* **WHAT THIS TASK INVOLVES**
Say how many lines in the following data hold the word "atom". Write nothing but that number.

* **DATASET CONTENT**
^^^^^^^^

{"compound": "Na2ScO6I(11-20) surface", "space_group": "R-3", "system": "5.5 Å thick", "method": "r²SCAN+D3(BJ)", "ionization potential [eV]": 5.8}
{"compound": "ordered CuInSe1.25S0.75", "space_group": "Imm2", "method": "PET-MAD-S 1.6 (machine-learned potential)", "formation energy [eV/atom]": -0.6}
{"compound": "LaSc5Rh4", "space_group": "P4/mmm", "method": "PBEsol", "volume [Å³/atom]": 19}
{"compound": "TiV2WN2(010) surface", "space_group": "Imm2", "system": "8.4 Å thick", "method": "r²SCAN+SOC", "work function [eV]": 3.8}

^^^^^^^^

* **SOLUTION TO THIS PROBLEM**
2